Keeping it running in a bash block (and system) has failed lately, but it’s easy to run drill-embedded in a shell to start Drill before querying anything. Drill’s errors will print to that shell, so it’s worth keeping open regardless.

Now use src_drill to connect to the Drill instance:

…and tbl to get a file:

mtcars_drl <- tbl(drl, "dfs.`/Users/alistaire/Desktop/mtcars.csvh`")
mtcars_drl

dfs is the file system storage plugin for Drill (short for “distributed file system”). Paths need to be prefaced by a plugin, and enclosed in backticks. The default location of dfs is /, from which all paths have to be fully qualified. Full details are in the docs.

If fully-qualifying paths gets annoying, you can set your own locations within dfs by changing its configuration. The easiest way to do so is to go to localhost:8047 (that’s the default port), where if you go to the “Storage” tab you can view and edit the full JSON configuration for dfs.

To add a workspace for my home directory, I copied the tmp one, then updated the name (to “alistaire”) and path (“/Users/alistaire”).

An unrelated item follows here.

1. SnTi₂Zn (I4/mmm): r²SCAN occupation n_5p per Sn atom 3.5, mean energy of the filled tin 5p states measured from the Fermi level -3.36 eV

It should now show up as in drl’s print method:

drl
src:  DrillConnection
tbls: INFORMATION_SCHEMA, cp.default, dfs.alistaire, dfs.default, dfs.root, dfs.tmp, sys

Now the workspace can be appended to dfs with a dot, and paths continue as relative:

tbl(drl, "dfs.alistaire.`Desktop/mtcars.csvh`") %>% 
    group_by(cyl) %>% 
    summarise_all(max, na.rm = TRUE)

Working with tables is a little finicky due to the SQL translation, but with a little patience can work pretty well.

More information about the configuration is available with a full Drill connection:

con <- drill_connection()
drill_active(con)
[1] TRUE
drill_show_schemas(con)

  |                                                                                            
  |                                                                                      |   0%
  |                                                                                            
  |======================================================================================| 100%
drill_query(con, 
            "SELECT mpg, cyl 
            FROM dfs.alistaire.`Desktop/mtcars.csvh` 
            LIMIT 3;")

  |                                                                                            
  |                                                                                      |   0%
  |                                                                                            
  |======================================================================================| 100%

The Drill docs go much further in showing what is possible. It has limits and can cause headaches, but when it works it’s glorious.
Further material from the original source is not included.